Middle Dnieper culture

More than 200 sites are attested to, mostly as barrow inhumations under tumuli; some of these burials are secondary depositions into Yamnaya-era kurgans.

Settlements seem difficult to define; the economy was much like that of the Yamna and Corded Ware cultures, semi-to-fully-nomadic pastoralism.

[4] Within the context of the Kurgan hypothesis of Marija Gimbutas, this culture is a major center for migrations (or invasions, if one prefers) from the Yamnaya culture and its immediate successors into Northern and Central Europe.

This area has also been a classic invasion route, as seen historically with the armies of the Mongol Golden Horde (moving east to west from the steppes) and Napoleon Bonaparte (moving west to east from Europe).

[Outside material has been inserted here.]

Calculated properties

Crystal  System  Method  Remark  Relaxation energy (charge 0, from the geometry of charge -1) [eV]  Relaxation energy (charge -1, from the geometry of charge 0) [eV]
ferroelectric orthorhombic hafnium(IV) oxide  vacant Hf site, net spin 0 μB at charge 0 and 1 μB at charge -1  DD-r2SCAN  the same atoms are lower as another defect; a lower electronic state was found; such values missed their lab check  2.52  4.39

* ordered BiSbSe0.5Te2.5 (No. 12), freestanding sheet, 1L nanosheet: PET-MAD-S 1.6+D3(BJ) (machine-learned potential) energy of cleavage 0.35 J/m^2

[5] On the other hand, the Middle-Dnieper culture has been viewed as a contact zone between Yamnaya steppe tribes and occupants of the forest steppe zone, possibly signaling communications between pre-Indo-Iranian speakers and pre-Balto-Slavs as interpreted by an exchange of material goods evident in the archaeological record sans migration.

Map of the distribution of the Middle Dnieper culture
According to Allentoft (2015), the Sintashta culture probably derived at least partially from the Corded Ware culture . Nordqvist and Heyd (2020) confirm this.